Step 2: Money definitions, measurement, and banking mechanics (Topics 4.3-4.4)Read the Topic 4.3 and 4.4 guides. Classify assets into M1, M2, and the monetary base. Then practice T-account problems: given a deposit and a reserve ratio, calculate required reserves, excess reserves, new loans, and the maximum money supply expansion. Try at least three problems with different reserve ratios.
Step 3: Money market graph and monetary policy (Topics 4.5-4.6)Read the Topic 4.5 and 4.6 guides. Draw the money market from scratch, label both axes, and practice shifting money supply and money demand for different events. Then trace a full monetary policy scenario: identify the output gap, choose the Fed action, shift the money market, state the interest rate change, and connect it to aggregate demand using the transmission mechanism.

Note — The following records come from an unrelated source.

Simulation summary

Task: estimate the HSE06 hybrid DFT result for CaFeOS (space group P21, #4).
Answer: volume 17.9 A^3/atom
As measured, CaFeOS (P63mc) has a volume of 17.29 Å³/atom (293 K, diffraction).

Q: What does PET-MAD-S 1.6 (machine-learned potential) give for ordered Lu2Se2.5S0.5 (space group P-1, #2)?
A: The K_0 is 51 GPa.

Task: estimate the GAM result for intermetallic TiAlRu2 (space group C2/m, #12).
Answer: DOS near E_F (about ±0.4 eV) 0.689 states/eV per atom

Q: What does DFT (PBEsol) give for ordered KBa0.5Sr0.5I3 (space group R3, #146) (-1.5% (0001) biaxial strain, out-of-plane dimension fixed) (remark: without LO-TO splitting)?
A: The ω_max(Γ) is 125 cm⁻¹.

Task: estimate the HSE06 hybrid DFT result for MgZn3Hg2S5Se (space group Cm, #8).
Answer: a-axis lattice constant 17.59 Å, cell length b 3.990 Å, unit-cell parameter c 8.003 Å, density 5.230 g/cc, mean nearest-neighbour (NN) spacing 2.418 Å and lattice angle β of the conventional cell 103.3 degrees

Step 4: Loanable funds market (Topic 4.7)Read the Topic 4.7 guide. Draw the loanable funds market with real interest rate on the vertical axis. Practice shifting demand for events like a government deficit or an investment tax credit, and shifting supply for changes in saving behavior. Explain crowding out in writing and apply the open-economy identity (I = S + net capital inflow).
Step 5: Full-unit integration and practiceWork through available Unit 4 practice questions and FRQ practice. Focus on multi-step problems that connect the money market to aggregate demand or the loanable funds market to investment. Use the AP score calculator to estimate where you stand and identify which topics need more review.